• **BRIEF**
Every line in the data below that has the word "HISS" should be returned.

• **RECORDS**
.....
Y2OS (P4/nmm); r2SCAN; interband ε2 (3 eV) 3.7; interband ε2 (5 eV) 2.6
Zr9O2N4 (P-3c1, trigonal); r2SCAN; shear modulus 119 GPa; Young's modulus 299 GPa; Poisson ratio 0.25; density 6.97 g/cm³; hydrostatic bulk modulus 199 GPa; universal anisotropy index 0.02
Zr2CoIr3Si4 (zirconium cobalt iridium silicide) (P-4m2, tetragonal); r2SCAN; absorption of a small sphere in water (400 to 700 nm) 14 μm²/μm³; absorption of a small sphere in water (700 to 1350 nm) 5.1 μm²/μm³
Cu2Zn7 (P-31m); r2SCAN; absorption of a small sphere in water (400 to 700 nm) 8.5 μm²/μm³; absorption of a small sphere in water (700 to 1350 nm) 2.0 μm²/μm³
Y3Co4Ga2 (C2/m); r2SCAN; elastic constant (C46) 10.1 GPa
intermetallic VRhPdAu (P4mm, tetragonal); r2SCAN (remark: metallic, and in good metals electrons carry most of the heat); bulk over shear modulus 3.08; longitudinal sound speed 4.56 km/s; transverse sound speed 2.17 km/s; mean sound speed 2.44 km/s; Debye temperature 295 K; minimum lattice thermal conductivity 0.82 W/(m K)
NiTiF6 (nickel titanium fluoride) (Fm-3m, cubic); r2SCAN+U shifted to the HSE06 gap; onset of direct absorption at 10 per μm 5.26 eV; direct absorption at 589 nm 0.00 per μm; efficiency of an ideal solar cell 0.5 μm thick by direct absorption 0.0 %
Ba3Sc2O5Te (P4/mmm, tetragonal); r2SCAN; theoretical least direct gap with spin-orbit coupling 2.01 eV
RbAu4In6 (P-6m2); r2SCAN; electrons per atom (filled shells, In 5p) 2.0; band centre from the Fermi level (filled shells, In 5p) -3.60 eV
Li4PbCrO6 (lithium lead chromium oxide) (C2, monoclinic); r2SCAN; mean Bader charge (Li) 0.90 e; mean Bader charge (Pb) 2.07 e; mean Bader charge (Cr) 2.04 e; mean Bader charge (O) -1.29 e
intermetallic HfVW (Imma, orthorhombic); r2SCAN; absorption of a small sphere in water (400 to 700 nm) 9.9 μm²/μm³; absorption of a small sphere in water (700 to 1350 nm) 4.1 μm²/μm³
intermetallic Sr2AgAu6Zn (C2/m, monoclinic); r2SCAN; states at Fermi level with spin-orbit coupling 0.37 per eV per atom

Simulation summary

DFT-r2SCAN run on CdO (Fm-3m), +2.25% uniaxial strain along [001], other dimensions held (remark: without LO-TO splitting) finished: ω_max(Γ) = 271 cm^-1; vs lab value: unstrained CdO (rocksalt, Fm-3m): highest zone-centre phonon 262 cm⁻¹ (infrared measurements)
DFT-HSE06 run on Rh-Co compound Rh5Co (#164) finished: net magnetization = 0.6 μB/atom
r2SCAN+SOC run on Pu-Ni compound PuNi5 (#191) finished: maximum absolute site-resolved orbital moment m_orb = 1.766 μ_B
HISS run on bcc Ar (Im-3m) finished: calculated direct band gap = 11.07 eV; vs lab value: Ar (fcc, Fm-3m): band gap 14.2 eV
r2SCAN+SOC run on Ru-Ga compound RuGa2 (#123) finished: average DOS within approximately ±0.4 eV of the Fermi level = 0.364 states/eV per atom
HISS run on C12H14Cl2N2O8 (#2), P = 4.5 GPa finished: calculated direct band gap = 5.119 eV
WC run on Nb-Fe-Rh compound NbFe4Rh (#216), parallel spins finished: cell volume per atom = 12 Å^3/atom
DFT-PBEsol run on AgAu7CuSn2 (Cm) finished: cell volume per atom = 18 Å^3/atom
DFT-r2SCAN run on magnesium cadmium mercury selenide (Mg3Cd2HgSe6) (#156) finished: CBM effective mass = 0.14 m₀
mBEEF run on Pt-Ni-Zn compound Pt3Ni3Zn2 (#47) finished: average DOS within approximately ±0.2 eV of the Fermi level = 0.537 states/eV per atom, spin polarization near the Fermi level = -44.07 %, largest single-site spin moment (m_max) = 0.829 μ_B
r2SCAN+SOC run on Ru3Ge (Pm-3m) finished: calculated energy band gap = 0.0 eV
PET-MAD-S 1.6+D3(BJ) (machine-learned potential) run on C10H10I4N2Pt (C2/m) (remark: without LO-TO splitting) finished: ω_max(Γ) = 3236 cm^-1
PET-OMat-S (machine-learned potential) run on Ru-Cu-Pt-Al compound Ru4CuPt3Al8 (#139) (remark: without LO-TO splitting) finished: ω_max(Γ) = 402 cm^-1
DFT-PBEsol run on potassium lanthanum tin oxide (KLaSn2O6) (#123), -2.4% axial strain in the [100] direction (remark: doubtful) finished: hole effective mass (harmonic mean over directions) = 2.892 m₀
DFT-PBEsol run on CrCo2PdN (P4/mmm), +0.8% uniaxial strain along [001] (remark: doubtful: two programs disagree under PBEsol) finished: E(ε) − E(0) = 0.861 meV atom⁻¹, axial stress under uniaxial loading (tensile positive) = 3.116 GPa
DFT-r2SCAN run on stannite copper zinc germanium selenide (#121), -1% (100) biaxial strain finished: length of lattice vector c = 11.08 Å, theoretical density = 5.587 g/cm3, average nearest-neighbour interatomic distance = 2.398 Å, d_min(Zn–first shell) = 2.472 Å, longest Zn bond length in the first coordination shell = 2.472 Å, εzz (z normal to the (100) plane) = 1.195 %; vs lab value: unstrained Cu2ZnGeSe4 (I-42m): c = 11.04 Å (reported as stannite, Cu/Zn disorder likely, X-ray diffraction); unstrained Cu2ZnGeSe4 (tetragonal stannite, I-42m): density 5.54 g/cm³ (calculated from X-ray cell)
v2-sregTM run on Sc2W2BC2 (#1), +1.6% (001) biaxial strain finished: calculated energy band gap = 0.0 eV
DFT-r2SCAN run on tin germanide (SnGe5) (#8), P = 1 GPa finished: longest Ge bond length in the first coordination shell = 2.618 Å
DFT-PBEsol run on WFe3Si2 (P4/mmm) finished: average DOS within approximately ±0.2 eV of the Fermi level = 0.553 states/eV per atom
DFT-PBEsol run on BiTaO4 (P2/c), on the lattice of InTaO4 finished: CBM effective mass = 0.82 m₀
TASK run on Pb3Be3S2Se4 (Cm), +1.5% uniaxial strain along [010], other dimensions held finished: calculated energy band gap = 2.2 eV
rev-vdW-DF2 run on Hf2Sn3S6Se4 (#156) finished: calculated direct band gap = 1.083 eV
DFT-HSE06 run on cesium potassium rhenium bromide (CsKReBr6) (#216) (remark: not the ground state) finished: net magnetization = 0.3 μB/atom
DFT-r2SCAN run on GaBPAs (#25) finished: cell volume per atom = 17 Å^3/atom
.....
• **PROBLEM SOLUTION**
HISS run on bcc Ar (Im-3m) finished: calculated direct band gap = 11.07 eV; vs lab value: Ar (fcc, Fm-3m): band gap 14.2 eV
HISS run on C12H14Cl2N2O8 (#2), P = 4.5 GPa finished: calculated direct band gap = 5.119 eV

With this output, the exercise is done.